7.3.2 How a Called Function Responds

A called function (child function) must perform the following tasks:

  1. If the called function modifies XAR1, XAR2, or XAR3, it must save them, since the calling function assumes that the values of these registers are preserved upon return. If the target is FPU, then in addition to the C28x registers, the called function must save registers R4H, R5H, R6H or R7H, if it modifies any of them. Any other registers may be modified without preserving them.
  2. The called function allocates enough space on the stack for any local variables, temporary storage area, and arguments to functions that this function might call. This allocation occurs once at the beginning of the function by adding a constant to the SP register.
  3. The stack is aligned at function boundary.
  4. If the called function expects a structure argument, it receives a pointer to the structure instead. If writes are made to the structure from within the called function, space for a local copy of the structure must be allocated on the stack and the local structure must be copied from the passes pointer to the structure. If no writes are made to the structure, it can be referenced in the called function indirectly through the pointer argument.

    5. You must be careful to properly declare functions that accept structure arguments, both at the point where they are called (so that the structure argument is passed as an address) and at the point where they are declared (so the function knows to copy the structure to a local copy).

  5. The called function executes the code for the function.
  6. The called function returns a value. It is placed in a register using the following convention:
    7. 16-bit integer value AL
    32-bit integer value ACC
    64-bit integer value ACC/P
    32-bit pointer XAR4
    structure reference XAR6

    If the target is FPU and a 32-bit float value is returned, the called function places this value in R0H.

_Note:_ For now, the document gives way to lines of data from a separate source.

Relaxed structures: Sc4InN5

In Sc4InN5, every In atom was replaced by Al, Ga or Y. Each began in the structure of Sc4InN5, and the atoms and the lattice relaxed within its symmetry.

Sc4AlN5 (R-3m), relaxed in r2SCAN (VASP):
{"group": "R-3m", "cell": {"a": 3.132, "c": 38.227}, "sites": [["Al", "3b", 0, 0, 0.5], ["N", "3a", 0, 0, 0], ["N", "6c", 0, 0, 0.196], ["N", "6c", 0, 0, 0.402], ["Sc", "6c", 0, 0, 0.103], ["Sc", "6c", 0, 0, 0.299]]}

Sc4GaN5 (R-3m), relaxed in r2SCAN (VASP):
{"group": "R-3m", "cell": {"a": 3.162, "c": 38.291}, "sites": [["Ga", "3b", 0, 0, 0.5], ["N", "3a", 0, 0, 0], ["N", "6c", 0, 0, 0.1975], ["N", "6c", 0, 0, 0.4016], ["Sc", "6c", 0, 0, 0.1025], ["Sc", "6c", 0, 0, 0.2992]]}

Sc4YN5 (R-3m), relaxed in r2SCAN (VASP):
{"group": "R-3m", "cell": {"a": 3.246, "c": 39.754}, "sites": [["N", "3a", 0, 0, 0], ["N", "6c", 0, 0, 0.2033], ["N", "6c", 0, 0, 0.3984], ["Sc", "6c", 0, 0, 0.0975], ["Sc", "6c", 0, 0, 0.3008], ["Y", "3b", 0, 0, 0.5]]}

Sc4GaN5 (R-3m), held on the lattice of Sc4InN5, relaxed in r2SCAN (VASP):
{"group": "R-3m", "cell": {"a": 3.219, "c": 39.149}, "sites": [["Ga", "3b", 0, 0, 0.5], ["N", "3a", 0, 0, 0], ["N", "6c", 0, 0, 0.1976], ["N", "6c", 0, 0, 0.4015], ["Sc", "6c", 0, 0, 0.1024], ["Sc", "6c", 0, 0, 0.2992]]}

    If the function returns a structure, the caller allocates space for the structure and passes the address of the return space to the called function in XAR6. To return a structure, the called function copies the structure to the memory block pointed by the extra argument.

    In this way, the caller can be smart about telling the called function where to return the structure. For example, in the statement s= f(x), where S is a structure and F is a function that returns a structure, the caller can actually make the call as f(&s, x). The function f then copies the return structure directly into s, performing the assignment automatically.

    If the caller does not use the return structure value, an address value of 0 can be passed as the first argument. This directs the called function not to copy the return structure.

    You must be careful to properly declare functions that return structures both at the point where they are called (so that the extra argument is passed) and at the point where they are declared (so the function knows to copy the result). Returning 64-bit floating-point values (long double) are returned similarly to structures.

  7. The called function deallocates the frame by subtracting the value that was added to the SP earlier.
  8. The called function restores the values of all registers saved in Step 1.
  9. The called function returns using the LRETR instruction. The PC is set to the value in the RPC register. The previous RPC value is popped from the stack and stored in the RPC register.